Escher, the Boston-based firm that last year said it was suing An Post for $70 million, said it had increased its damages demand. The increase is based on Escher's claim that it can show the State-owned company had deliberately compounded matters.
An Post said last night it did not accept Escher's claims. The company said it had contested the case vigorously and would continue to do so.
At the centre of the dispute is the rights to Riposte, a software programme written by Escher which runs post office payments. In the Republic, the system delivers hundreds of thousands of social welfare and State pension payments every week. The ownership of the software is important because the two companies have together marketed it to many other countries. Last November, Escher accused An Post's chief executive, Mr John Hynes, of scuppering the sale of the software company to Andersen Consulting. It later suspended its action for damages, pending a court ruling on who owned the various versions of the Riposte programme.
In an interim ruling, a US judge said he thought An Post could demonstrate a reasonable likelihood of ownership in "something", but said he was, for the moment, not entirely clear about what that was.
But he gave Escher the rights to sell the current and future versions of the programme.

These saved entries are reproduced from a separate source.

Tetragonal Fe9Co2Pt from first principles

The starting structure is that of Fe3Co (P4/mmm), with 1/3 of the Co replaced by Pt in one ordered arrangement.

VASP relaxed the cell in PBEsol, with PBE PAW potentials (Fe, Co, Pt), a 450 eV cutoff, Gaussian smearing of 0.1 eV. That geometry also served for the hybrid HSE06 (our DFT code).

Computing times, on virtual CPUs of a shared AMD EPYC server
Method | k-points | One run
PBEsol (VASP) | 7×7×4 | not given
r2SCAN (our DFT code) | 7×7×4 | 60 s on 1 CPU
HSE06 (our DFT code) | 7×7×4 | 92 s on 12 CPUs
HSEsol (our DFT code) | 7×7×4 | 56 s on 12 CPUs
PBEsol+DMFT (w2dynamics) | 8×8×4 | not given
One run is the wall time to compute the 12-atom cell from scratch, at fixed geometry with those k-points, plus any analysis of its bands, orbitals and charges, which differs between methods. DMFT's k-points and times are for primitive cells, which can have fewer atoms, and one run covers its bands and all the iterations of its loop.

The anisotropy is the energy with the spins across an axis, as a mean over such directions, less that with them along it. Here that axis is the crystal's main axis of symmetry. It is the spin-orbit part alone, with no dipolar or shape energy, for a perfectly ordered crystal at 0 K, from the magnetic force theorem on a finer k-mesh than the one listed (in the first method, 16×16×8). In tests on 17 metals, PBEsol gave the measured sign for 16, but came within a factor of two for only 10. HSE06 tends to make a metal's bands too wide and its moments too large, so a GGA is often nearer to measurement. The spins were started parallel, and another order may lie lower.

Formation energy (eV/atom): PBEsol gives −0.023
Spin moment per atom (μB): PBEsol gives 2.26, HSE06 gives 2.49
Volume per atom (Å³): PBEsol gives 11.51
Magnetocrystalline anisotropy (positive for an easy axis), in meV/atom: PBEsol gives 0.111

It has no band gap in PBEsol, and the states at the Fermi level are mainly Fe d. It has none in HSE06 or HSEsol either. r2SCAN in our DFT code disagrees on the magnetocrystalline anisotropy (positive for an easy axis), giving 0.034 meV/atom. Dynamical mean-field theory (PBEsol+DMFT in w2dynamics; U = 7.3 eV and J = 0.88 eV on Co d; U = 6.6 eV and J = 0.82 eV on Fe d) describes the paramagnet at 600 K. Such results depend on U and J. The paramagnet is a bad metal, in which d electrons of Fe scatter too strongly to form quasiparticles, so it has no mass enhancement. It has unscreened d moments of up to 2.2 μB.

At 0 K, PBEsol in our DFT code finds no imaginary vibration at the zone centre.

{"space_group": "P4/mmm (No. 123)", "abc_angstrom": [4.014, 4.014, 8.571], "angles": [90, 90, 90], "sites": [["Fe", "2h", 0.5, 0.5, 0.338], ["Fe", "4i", 0, 0.5, 0.1791], ["Fe", "1c", 0.5, 0.5, 0], ["Fe", "2e", 0, 0.5, 0.5], ["Co", "2g", 0, 0, 0.3377], ["Pt", "1a", 0, 0, 0]]}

Crystal record: Zr4Ir7Co (C2/m)

This crystal was derived from Sc4Ir7Co (C2/m; itself made from ScIr2 by substitution) by replacing Sc by Zr.

Method
PBEsol: plane-wave DFT, gave the structure
PET-OMat-S: machine-learned potential, relaxed for itself

Computing times, on virtual CPUs of a shared Intel Xeon (Granite Rapids) server
Method | k-points | One run
PBEsol | 7×7×4 | 3 min on 1 CPU
r2SCAN | 7×7×4 | 5.2 min on 1 CPU
PET-OMat-S | n/a | under 1 s on 1 CPU
One run is the wall time to compute the 12-atom cell from scratch, at fixed geometry with those k-points, plus any analysis of its bands, orbitals and charges, which differs between methods.

A machine-learned potential finds that this structure, once disturbed, distorts and gains at least 33 meV per atom. The density of states is a broadened average over interpolated bands, and can be 20% or more from the value at the Fermi level itself. The properties listed below are for a state with no moment on Co.

Structure
The crystal is monoclinic (C2/m). Its primitive cell in POSCAR format:
Zr4Ir7Co
1.0
-1.5225 -2.5996 -4.134
-1.5225 2.5996 -4.134
8.9936 0 -0.0065
Zr Co Ir
4 1 7
Direct
0.9383 0.9383 0.8116
0.561 0.561 0.6862
0.439 0.439 0.3138
0.0617 0.0617 0.1884
0 0 0.5
0 0.5 0
0.5 0 0
0.24 0.24 0.7459
0.5 0.5 0
0.5 0 0.5
0 0.5 0.5
0.76 0.76 0.2541

Stability
At 0 K, PET-OMat-S finds it unstable, with imaginary vibration at the zone centre (down to 80i cm⁻¹).

Properties
Formation energy (eV/atom): PBEsol gives −0.662, PET-OMat-S gives −0.669
Volume per atom (Å³): PBEsol gives 16.11, PET-OMat-S gives 16.63
Bulk modulus (GPa): PET-OMat-S gives 231
Density of states within 0.4 eV of E_F (states/eV per atom): PBEsol gives 1.00

It has no band gap in PBEsol, and the states at the Fermi level are mainly Ir d and Zr d.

Escher said yesterday it planned to site its European support base in Dublin and had already leased 14,000 sq ft in the Sandyford industrial estate. The move will require 70 workers almost immediately, growing to 150 over two or three years, Escher said.
The renewed damages claim accuses An Post of shirking its responsibilities under a joint marketing agreement, trying to stop Escher from selling Riposte to the German, Danish, Hungarian and Austrian post offices, making false statements about the software and hindering attempts by Escher management to sell the company.
Claiming that An Post persisted in harming the smaller company, Escher is now demanding three times the $70 million it originally sought. Under US law, Escher is entitled to triple its claim if it can show that An Post deliberately compounded a wrong.